Some Telling Statistics on the Use of Visuals in Marketing
The choice of visual content plays a vital role in the overall success of an article. Below are eight types of visuals that are still widely used and very powerful if placed correctly. Before we get to that, here are some statistics on the kinds of visuals that have been popular in recent years and the results they get.
Social Media Examiner’s own 2017 Social Media Marketing Industry Report found that 41% of respondents believe visuals are the most important kind of content. Blogging came second with 32%.
Related article: How To Deliver Your Message Quickly Through Visualization
A March 2018 survey of 564 marketers and creative professionals discovered the following trends:
- 75% of respondents said they always use a visual when posting to digital marketing channels.
- 65% of organizations share visual content with their audience at least once a day.
- 70% said the results of their digital marketing are usually better when they use visual content.

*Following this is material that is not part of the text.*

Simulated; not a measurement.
{"formula": "Cr3C2", "space_group": "Pnma", "property": "relaxed structure and ground state", "method": {"name": "r²SCAN0", "program": "dft", "in_general": "The crystal is relaxed with density functional theory in a plane-wave PAW code, using r²SCAN0, a hybrid of r²SCAN with a quarter of exact exchange, with spin. DFT starts from a learned potential's guess (PET-MAD or PET-OMat) where that lies near the starting structure, and from the starting structure too where the guess goes far. A few collinear magnetic orders are tried wherever a moment survives, and the relaxation keeps the starting symmetry unless such an order lowers it. All this is at 0 K, for perfectly ordered crystals, without zero-point energy, spin–orbit coupling, a Hubbard U or long-range dispersion forces. Here r²SCAN relaxes each crystal first and searches its magnetic orders. r²SCAN0 then relaxes it again on a coarser k-mesh, and its energy is corrected to the usual mesh by the change that r²SCAN shows between the two. In HSE06, where we tested it, that leaves an error of about 2 meV per atom in an insulator, and up to 20 in a metal. Where both functionals give a crystal no moments and a gap of over 0.15 eV, and r²SCAN shows that the coarser mesh displaces its structure, that is corrected in the same way."}, "notes": ["r²SCAN0 began from r²SCAN's result, and ran on a coarser k-mesh. Its energy is corrected to the usual mesh by the change that r²SCAN shows between the two, which in a metal leaves it uncertain by 5 to 20 meV per atom."], "caution": "Some of these results are doubtful; see the notes after them.", "structure": {"cell": {"a": 5.912, "b": 2.874, "c": 11.633}, "sites": [["Cr", "4c", 0.0352, 0.25, 0.0959], ["Cr", "4c", 0.1737, 0.25, 0.7245], ["Cr", "4c", 0.3663, 0.25, 0.926], ["C", "4c", 0.0949, 0.25, 0.2869], ["C", "4c", 0.2295, 0.25, 0.5427]], "relaxed_in": "r²SCAN0", "starting_structure": "a measured one from the Crystallography Open Database", "before_relaxation": {"space_group": "Pnma", "cell": {"a": 5.533, "b": 2.829, "c": 11.472}, "sites": [["Cr", "4c", 0.0163, 0.25, 0.0983], ["Cr", "4c", 0.1808, 0.25, 0.7265], ["Cr", "4c", 0.3691, 0.25, 0.9313], ["C", "4c", 0.0993, 0.25, 0.2939], ["C", "4c", 0.2404, 0.25, 0.5469]]}}, "values": {"volume_Å3_per_atom": 9.88, "density_g_per_cm3": 6.05, "formation_energy_eV_per_atom": 0.33, "band_gap_eV": 0.0, "magnetic_order": "antiferromagnetic", "net_spin_moment_μB_per_formula_unit": 0.0, "largest_atomic_spin_moment_μB": 2.67}, "measured": ["Measured at an unlisted temperature: a = 5.533 Å, b = 2.829 Å and c = 11.472 Å (Acta Chemica Scandinavica, 1969; COD 9009906). The relaxed volume is 10.1% larger. In the measured cell, the relaxed fractional coordinates put every atom within 0.11 Å of its measured place."], "notes_on_the_results": {"notes": ["Relaxed Cr₃C₂: space group Pnma, 20 atoms in the primitive cell, 9.88 Å³ per atom, 6.05 g/cm³", "Neighbours: Cr1 has 4 C (2 at 2.09, 1 at 2.25 and 1 at 2.42 Å) and 11 Cr at 2.69 to 2.87 Å [1 more C at 2.94 Å]. Cr2 has 5 C (2 at 2.11, 1 at 2.14 and 2 at 2.15 Å) and 10 Cr at 2.52 to 3.02 Å. Cr3 has 5 C (2 at 2.06 and 3 at 2.18 Å) and 9 Cr at 2.52 to 2.87 Å. C1 has 7 Cr at 2.11 to 2.25 Å. C2 has 7 Cr at 2.06 to 2.42 Å.", "Formation energy: 0.330 eV per atom, from antiferromagnetic bcc Cr (space group Im-3m) and graphite (space group P6_3/mmc).", "Magnetism: antiferromagnetic, with no net moment. Spins are parallel out to 2.61 Å, and opposed in all of the Cr1–Cr1 pairs at 2.69 Å and in all of the Cr1–Cr2 pairs at 2.69 Å. The spins form alternating (010) layers, 1.4 Å apart. The moments within atomic spheres, whose radii are about 0.4 of each atom's shortest bond and so grow with it, are Cr1 ±2.67, Cr2 ±2.40, Cr3 ±2.25, C1 ±0.32, C2 ±0.25 μB. This order is the lowest that a search in r²SCAN found from 76 collinear starts. In r²SCAN itself, the best order with opposed spins lies 50 meV per Cr below parallel spins.", "The d or f electrons can settle in several states. Started with a U on them, they end 31 meV per atom lower than from the usual start, before r²SCAN0 moves any atom, and that state is given. The U itself isn't in the result. In a magnetic alloy or element, r²SCAN0 has several states of the d orbitals, and one of lower symmetry may lie below this one. In our tests in HSE06 one did in four of eight such metals, by 0.04 to 0.21 eV per atom.", "r²SCAN had relaxed the crystal to 8.91 Å³ per atom.", "Band gap (r²SCAN0): none, so it is a metal."], "on_the_method": {"caveats": ["The U itself isn't in the result. In a magnetic alloy or element, r²SCAN0 has several states of the d orbitals, and one of lower symmetry may lie below this one. In our tests in HSE06 one did in four of eight such metals, by 0.04 to 0.21 eV per atom."]}}, "run_times": {"this_calculation": ["r²SCAN single point, 3 runs (20 atoms): from 35 s (200 k-points, light settings) to 2.5 min (48 k-points, spin-polarised) on 4 vCPUs, summing to 4.4 min.", "r²SCAN single point, 82 runs: from 19 s (20 atoms, 180 k-points, spin-polarised, light settings) to 10 min (40 atoms, 100 k-points, spin-polarised, light settings) on 16 vCPUs, summing to 2.9 h.", "r²SCAN relaxation, 5 runs (20 atoms): from 72 s (252 k-points, 7 steps) to 18 min (200 k-points, spin-polarised, 12 steps) on 16 vCPUs, summing to 38 min.", "r²SCAN relaxation, with its SCF unconverged (20 atoms, 200 k-points, spin-polarised, 2 steps): 4.7 min on 16 vCPUs (AMD EPYC).", "r²SCAN0 single point, 4 runs (20 atoms, 135 k-points, spin-polarised): 10 to 52 min each on 32 vCPUs, summing to 1.9 h.", "r²SCAN0 single point (20 atoms, 135 k-points): 4.2 min on 16 vCPUs (AMD EPYC).", "r²SCAN0 relaxation, 2 runs (20 atoms, 135 k-points, spin-polarised): 47 min (9 steps) and 85 min (10 steps) on 32 vCPUs.", "r²SCAN0 relaxation (20 atoms, 72 k-points, spin-polarised, 4 steps): 27 min on 16 vCPUs (AMD EPYC).", "Together these used 197 vCPU-hours."]}}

- When asked what type of visual content drives most engagement, 33% said custom video and 28% said photography.
- 67% of participants plan to use short-form video in 2018, while 66% count on photography,
- 57% – on infographics, and 41% plan to use more animated GIFs.
Research carried out by Venngage in 2017 has found the following:
- 60.8% of marketers stated that visual content was vital to their marketing strategy.
- 83.5% of marketers said that 71% to 100% of their content contained visuals.
- 65.4% of marketers used stock photos, original graphics, infographics, and illustrations most frequently in 2016.
- 25.7% of marketers claimed that charts and data visualizations lead to the highest engagement.
Types of Visuals to Prioritize
So far the clear favorites are graphics, photos, illustrations, and video. Those are broad categories, however, and leave room for precision. Before jumping to the exact types of content, there is one element of every blog post that deserves particular attention: the featured image.
1. Featured Image
The featured image is the image that is shown directly next to the title of your article. Depending on how you structure your website, the image may be above, below, or next to the title. Sometimes you may even have the title on top of the image.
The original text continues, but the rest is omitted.